[BRIEF A]
Use the article on slow queries at scale to answer these questions.
(i) How long does the API endpoint's PostgreSQL query take in production with 10 million rows?
(ii) What kind of scan does a query without an index perform?
(iii) How long does the lookup of 'alice@example.com' take with an index?
[BRIEF B]
List all the numbered fixes named in the article on slow queries at scale, in order and with their numbers.

[GIVEN PASSAGE]
--------------------------------------------------
- Published on
Slow Queries That Only Appear at Scale — The Indexing Problem
- Authors

- Name
- Sanjeev Sharma
- @webcoderspeed1
Introduction
"But it worked fine in development!" — famous last words before a production incident.
Your API endpoint hits a PostgreSQL query that returns in 2ms locally (1,000 rows). In production with 10 million rows, the same query takes 8 seconds. Full table scan. Every. Single. Request.
Slow queries that only appear at scale are predictable, preventable, and completely fixable.
- Why Queries Get Slow at Scale
- Step 1: Find Slow Queries
- Step 2: EXPLAIN ANALYZE — See What the DB is Doing
- Fix 1: Add the Right Indexes
- Fix 2: Query Rewriting
- Fix 3: Covering Indexes
- Fix 4: Pagination Without OFFSET
- Fix 5: Partitioning for Very Large Tables
- Index Maintenance
- The Indexing Checklist
- Conclusion
Why Queries Get Slow at Scale
A query without an index performs a sequential scan — it reads every row in the table:
Table: users (10 million rows)
SELECT * FROM users WHERE email = 'alice@example.com';
Without index: reads all 10,000,000 rows → 8 seconds
With index: reads 1 row (B-tree lookup) → 0.2ms
The difference is exponential. At 1,000 rows, the sequential scan takes 1ms — you don't even notice. At 10 million rows, it's catastrophic.
--------------------------------------------------
[DATA FOR ANALYSIS]
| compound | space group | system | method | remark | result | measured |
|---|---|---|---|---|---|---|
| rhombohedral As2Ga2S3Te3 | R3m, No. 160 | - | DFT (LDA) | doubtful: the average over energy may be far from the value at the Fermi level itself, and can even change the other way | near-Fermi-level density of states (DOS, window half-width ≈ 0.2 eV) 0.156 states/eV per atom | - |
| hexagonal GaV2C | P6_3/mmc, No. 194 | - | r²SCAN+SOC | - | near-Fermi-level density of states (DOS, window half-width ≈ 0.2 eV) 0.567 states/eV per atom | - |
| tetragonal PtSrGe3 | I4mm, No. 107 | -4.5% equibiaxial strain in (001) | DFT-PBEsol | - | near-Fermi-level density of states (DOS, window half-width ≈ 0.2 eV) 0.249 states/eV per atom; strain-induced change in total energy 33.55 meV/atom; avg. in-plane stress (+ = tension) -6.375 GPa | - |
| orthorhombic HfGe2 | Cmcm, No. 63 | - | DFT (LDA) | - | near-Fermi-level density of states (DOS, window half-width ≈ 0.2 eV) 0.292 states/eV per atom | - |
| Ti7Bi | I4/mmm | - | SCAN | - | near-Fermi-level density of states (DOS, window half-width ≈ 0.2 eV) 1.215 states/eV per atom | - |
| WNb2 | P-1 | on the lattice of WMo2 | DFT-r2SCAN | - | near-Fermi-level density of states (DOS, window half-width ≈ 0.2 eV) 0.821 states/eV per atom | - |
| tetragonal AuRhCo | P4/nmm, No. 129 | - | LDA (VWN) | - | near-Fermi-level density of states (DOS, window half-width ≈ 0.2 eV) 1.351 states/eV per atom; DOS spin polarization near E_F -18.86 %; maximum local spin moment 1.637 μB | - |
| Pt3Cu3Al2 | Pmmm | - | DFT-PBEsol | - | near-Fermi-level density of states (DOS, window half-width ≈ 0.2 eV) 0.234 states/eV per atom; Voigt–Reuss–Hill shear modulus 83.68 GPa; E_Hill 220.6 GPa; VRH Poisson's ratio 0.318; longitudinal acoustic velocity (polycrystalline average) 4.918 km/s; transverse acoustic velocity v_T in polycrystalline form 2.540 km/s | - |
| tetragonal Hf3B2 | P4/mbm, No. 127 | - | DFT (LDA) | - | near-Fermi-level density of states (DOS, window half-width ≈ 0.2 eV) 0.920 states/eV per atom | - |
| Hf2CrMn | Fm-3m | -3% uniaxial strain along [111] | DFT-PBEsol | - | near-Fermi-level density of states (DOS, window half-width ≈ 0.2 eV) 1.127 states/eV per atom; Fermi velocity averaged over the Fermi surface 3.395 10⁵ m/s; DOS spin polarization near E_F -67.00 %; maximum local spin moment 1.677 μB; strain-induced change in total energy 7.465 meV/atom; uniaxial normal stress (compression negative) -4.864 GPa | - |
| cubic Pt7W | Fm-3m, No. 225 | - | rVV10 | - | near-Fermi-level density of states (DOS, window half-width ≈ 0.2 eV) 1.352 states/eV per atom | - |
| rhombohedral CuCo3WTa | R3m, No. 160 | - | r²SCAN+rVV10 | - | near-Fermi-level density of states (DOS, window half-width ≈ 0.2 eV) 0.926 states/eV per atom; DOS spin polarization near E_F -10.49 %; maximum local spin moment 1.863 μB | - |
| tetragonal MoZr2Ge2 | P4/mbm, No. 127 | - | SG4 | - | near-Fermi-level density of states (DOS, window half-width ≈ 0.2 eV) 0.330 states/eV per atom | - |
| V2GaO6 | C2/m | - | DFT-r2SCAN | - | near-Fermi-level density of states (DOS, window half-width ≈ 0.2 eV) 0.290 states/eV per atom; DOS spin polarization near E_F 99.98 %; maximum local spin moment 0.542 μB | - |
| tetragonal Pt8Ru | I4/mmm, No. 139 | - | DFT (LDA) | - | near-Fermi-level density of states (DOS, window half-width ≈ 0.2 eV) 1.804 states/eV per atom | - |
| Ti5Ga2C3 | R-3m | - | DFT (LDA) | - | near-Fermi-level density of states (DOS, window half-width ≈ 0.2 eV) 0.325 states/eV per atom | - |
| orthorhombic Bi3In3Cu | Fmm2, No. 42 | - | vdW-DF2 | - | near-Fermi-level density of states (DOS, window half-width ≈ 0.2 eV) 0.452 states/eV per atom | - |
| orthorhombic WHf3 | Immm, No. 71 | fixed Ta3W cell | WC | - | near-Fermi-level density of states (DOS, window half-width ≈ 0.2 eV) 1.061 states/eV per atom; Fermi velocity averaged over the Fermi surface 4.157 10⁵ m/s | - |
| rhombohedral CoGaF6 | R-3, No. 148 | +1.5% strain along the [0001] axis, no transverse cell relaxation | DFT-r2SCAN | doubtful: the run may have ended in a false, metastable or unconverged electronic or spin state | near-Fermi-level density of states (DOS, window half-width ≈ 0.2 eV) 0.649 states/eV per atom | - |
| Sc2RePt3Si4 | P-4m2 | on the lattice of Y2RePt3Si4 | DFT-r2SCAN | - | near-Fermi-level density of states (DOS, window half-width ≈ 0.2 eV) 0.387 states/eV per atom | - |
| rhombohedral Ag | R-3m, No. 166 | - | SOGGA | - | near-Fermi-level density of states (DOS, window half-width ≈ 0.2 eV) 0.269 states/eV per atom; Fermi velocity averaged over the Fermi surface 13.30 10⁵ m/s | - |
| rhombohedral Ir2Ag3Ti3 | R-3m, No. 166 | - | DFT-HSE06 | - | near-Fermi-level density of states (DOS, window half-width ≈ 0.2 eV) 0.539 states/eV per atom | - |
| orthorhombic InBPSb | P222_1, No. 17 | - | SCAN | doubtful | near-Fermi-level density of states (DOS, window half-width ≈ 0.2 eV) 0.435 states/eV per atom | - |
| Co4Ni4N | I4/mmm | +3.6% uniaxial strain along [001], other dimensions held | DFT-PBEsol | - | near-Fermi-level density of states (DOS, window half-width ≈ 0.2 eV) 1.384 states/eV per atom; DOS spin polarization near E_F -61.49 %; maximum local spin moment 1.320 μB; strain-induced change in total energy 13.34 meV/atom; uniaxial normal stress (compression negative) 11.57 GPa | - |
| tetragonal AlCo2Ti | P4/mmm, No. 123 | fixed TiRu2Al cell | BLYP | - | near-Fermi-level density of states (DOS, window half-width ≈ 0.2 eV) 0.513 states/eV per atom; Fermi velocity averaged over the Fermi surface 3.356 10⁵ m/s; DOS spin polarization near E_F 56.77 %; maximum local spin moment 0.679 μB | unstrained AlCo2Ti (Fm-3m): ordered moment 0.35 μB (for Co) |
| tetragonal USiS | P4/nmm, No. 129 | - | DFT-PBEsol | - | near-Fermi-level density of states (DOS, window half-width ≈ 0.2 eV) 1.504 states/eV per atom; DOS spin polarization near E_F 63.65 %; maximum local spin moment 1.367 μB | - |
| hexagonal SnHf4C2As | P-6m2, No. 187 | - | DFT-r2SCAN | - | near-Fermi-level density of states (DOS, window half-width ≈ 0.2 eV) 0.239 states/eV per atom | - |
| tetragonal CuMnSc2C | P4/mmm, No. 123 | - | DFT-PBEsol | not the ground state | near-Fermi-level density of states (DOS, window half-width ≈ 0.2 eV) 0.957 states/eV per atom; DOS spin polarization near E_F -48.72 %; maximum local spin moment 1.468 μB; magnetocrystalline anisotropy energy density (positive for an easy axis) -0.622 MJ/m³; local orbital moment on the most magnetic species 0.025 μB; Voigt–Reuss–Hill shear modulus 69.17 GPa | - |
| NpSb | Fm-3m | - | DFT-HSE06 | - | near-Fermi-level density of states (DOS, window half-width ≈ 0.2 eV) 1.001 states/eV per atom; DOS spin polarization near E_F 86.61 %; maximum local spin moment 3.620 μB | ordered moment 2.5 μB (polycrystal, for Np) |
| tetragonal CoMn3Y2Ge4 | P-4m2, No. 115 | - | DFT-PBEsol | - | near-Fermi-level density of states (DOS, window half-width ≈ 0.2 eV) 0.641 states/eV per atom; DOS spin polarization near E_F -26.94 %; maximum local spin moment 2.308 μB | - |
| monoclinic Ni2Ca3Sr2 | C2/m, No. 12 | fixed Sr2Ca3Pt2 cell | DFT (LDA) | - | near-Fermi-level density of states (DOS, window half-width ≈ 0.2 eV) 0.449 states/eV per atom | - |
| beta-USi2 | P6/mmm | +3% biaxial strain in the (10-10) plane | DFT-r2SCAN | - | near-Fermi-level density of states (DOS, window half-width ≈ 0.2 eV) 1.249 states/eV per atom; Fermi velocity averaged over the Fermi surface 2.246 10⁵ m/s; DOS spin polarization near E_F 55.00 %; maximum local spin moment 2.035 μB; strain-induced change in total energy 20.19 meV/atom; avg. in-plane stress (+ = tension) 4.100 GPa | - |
--------------------------------------------------
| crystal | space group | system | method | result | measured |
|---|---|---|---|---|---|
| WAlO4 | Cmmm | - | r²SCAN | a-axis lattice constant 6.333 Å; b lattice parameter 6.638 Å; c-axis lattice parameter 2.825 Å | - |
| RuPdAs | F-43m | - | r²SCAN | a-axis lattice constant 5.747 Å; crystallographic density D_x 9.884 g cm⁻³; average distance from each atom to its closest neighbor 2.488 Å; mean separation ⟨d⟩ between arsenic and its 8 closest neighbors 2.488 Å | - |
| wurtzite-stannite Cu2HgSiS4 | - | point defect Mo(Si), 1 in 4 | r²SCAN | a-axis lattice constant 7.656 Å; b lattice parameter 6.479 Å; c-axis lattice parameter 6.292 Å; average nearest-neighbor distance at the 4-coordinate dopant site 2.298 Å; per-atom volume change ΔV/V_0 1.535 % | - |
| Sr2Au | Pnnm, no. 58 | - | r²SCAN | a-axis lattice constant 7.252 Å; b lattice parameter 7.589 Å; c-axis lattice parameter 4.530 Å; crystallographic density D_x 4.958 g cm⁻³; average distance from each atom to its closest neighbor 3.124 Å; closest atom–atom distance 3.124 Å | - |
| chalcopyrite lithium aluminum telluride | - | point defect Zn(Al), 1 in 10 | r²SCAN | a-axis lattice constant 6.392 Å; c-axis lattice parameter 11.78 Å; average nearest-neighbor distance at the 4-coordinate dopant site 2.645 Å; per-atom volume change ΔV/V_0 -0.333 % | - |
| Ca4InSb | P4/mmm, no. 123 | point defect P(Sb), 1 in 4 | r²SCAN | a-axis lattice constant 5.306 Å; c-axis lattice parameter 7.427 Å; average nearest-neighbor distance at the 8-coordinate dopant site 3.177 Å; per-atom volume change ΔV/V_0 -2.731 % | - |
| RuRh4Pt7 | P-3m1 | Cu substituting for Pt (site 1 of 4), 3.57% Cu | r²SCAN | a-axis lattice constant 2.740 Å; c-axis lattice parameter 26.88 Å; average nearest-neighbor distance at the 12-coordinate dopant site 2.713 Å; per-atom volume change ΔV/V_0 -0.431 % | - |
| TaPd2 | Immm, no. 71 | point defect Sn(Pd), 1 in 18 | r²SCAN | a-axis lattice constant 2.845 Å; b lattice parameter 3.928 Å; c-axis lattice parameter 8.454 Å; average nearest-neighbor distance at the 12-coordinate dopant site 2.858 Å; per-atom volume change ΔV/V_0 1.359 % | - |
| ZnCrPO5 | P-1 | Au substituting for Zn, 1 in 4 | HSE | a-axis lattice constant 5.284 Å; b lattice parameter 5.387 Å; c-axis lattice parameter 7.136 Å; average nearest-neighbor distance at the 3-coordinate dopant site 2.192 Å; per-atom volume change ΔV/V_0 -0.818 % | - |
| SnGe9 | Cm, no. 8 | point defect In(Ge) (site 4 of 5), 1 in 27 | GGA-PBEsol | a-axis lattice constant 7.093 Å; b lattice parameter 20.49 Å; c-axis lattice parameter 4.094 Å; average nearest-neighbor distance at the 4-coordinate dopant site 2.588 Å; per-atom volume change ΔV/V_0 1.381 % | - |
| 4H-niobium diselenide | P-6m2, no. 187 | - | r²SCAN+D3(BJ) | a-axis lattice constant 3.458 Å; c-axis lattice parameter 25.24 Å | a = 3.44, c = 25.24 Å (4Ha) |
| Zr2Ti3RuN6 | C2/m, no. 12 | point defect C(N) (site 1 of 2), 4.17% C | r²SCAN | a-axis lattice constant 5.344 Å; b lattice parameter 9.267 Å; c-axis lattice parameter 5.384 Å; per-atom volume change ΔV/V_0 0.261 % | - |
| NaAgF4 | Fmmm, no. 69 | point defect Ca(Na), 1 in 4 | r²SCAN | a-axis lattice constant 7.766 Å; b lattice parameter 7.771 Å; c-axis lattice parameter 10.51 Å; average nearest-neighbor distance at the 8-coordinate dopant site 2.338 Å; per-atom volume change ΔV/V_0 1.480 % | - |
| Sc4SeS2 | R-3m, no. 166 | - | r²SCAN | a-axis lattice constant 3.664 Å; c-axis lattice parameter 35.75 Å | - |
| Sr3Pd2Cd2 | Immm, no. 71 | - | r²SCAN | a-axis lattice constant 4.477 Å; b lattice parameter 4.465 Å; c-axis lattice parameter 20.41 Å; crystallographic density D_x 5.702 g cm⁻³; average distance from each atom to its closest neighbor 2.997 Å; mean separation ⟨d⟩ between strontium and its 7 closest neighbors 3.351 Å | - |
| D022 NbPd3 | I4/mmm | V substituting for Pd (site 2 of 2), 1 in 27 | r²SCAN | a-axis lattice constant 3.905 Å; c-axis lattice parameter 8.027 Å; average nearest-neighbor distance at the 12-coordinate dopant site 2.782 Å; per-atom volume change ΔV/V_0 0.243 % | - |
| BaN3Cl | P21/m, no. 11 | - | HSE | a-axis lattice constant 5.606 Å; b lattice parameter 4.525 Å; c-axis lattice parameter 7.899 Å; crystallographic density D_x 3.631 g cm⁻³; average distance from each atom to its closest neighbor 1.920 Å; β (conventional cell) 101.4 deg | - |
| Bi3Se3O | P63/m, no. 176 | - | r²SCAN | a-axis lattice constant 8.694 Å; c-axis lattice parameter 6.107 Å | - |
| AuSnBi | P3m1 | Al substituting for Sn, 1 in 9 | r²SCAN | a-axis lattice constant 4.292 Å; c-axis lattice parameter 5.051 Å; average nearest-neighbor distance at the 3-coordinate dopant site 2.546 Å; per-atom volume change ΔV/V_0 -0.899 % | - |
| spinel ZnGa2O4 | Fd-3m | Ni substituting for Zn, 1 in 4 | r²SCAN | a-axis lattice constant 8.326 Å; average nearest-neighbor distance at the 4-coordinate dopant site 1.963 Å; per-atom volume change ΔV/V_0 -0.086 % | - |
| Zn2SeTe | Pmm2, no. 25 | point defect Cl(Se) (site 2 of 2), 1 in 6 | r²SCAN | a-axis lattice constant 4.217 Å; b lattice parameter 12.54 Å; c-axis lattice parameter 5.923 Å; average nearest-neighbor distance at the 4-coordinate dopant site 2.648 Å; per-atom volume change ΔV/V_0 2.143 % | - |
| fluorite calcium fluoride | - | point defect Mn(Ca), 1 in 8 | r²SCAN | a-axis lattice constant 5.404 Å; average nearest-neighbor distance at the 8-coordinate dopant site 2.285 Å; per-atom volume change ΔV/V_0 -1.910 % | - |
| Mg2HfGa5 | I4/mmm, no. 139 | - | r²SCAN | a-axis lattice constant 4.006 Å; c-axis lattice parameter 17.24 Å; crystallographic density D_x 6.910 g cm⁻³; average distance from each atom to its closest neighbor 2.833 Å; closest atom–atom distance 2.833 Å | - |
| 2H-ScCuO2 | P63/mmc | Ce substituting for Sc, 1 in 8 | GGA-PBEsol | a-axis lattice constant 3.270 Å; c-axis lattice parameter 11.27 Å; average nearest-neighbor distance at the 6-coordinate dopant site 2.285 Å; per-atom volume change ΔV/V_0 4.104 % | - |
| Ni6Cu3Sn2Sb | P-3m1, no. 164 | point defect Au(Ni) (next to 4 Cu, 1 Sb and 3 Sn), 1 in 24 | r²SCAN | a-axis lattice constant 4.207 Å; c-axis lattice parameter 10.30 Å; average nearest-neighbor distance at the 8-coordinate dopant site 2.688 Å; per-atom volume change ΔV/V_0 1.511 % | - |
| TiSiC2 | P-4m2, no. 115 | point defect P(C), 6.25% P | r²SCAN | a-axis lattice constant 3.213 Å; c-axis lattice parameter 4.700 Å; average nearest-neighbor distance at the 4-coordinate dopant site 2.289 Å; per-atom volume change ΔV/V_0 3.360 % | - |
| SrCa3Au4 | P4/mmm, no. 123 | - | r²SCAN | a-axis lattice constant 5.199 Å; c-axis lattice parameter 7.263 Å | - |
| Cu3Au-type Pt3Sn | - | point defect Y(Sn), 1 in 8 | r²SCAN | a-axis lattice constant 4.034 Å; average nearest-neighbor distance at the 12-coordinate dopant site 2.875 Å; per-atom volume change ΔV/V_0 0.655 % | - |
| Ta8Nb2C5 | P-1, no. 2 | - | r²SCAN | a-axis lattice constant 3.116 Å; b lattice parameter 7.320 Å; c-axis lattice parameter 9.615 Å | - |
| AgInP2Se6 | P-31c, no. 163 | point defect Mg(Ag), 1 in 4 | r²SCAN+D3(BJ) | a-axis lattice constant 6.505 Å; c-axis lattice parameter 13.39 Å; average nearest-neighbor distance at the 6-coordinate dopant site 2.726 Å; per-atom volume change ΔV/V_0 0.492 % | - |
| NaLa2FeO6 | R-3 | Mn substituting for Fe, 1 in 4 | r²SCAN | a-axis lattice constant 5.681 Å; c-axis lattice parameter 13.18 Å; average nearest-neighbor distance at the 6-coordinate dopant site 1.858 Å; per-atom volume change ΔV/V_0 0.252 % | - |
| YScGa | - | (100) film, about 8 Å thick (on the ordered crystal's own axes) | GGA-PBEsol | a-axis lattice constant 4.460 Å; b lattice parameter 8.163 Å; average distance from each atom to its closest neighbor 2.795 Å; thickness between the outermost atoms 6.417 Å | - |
--------------------------------------------------
[TASK OUTPUT A]
(i) It takes 8 seconds.
(ii) It performs a sequential scan.
(iii) It takes 0.2ms.

[TASK OUTPUT B]
Fix 1: Add the Right Indexes
Fix 2: Query Rewriting
Fix 3: Covering Indexes
Fix 4: Pagination Without OFFSET
Fix 5: Partitioning for Very Large Tables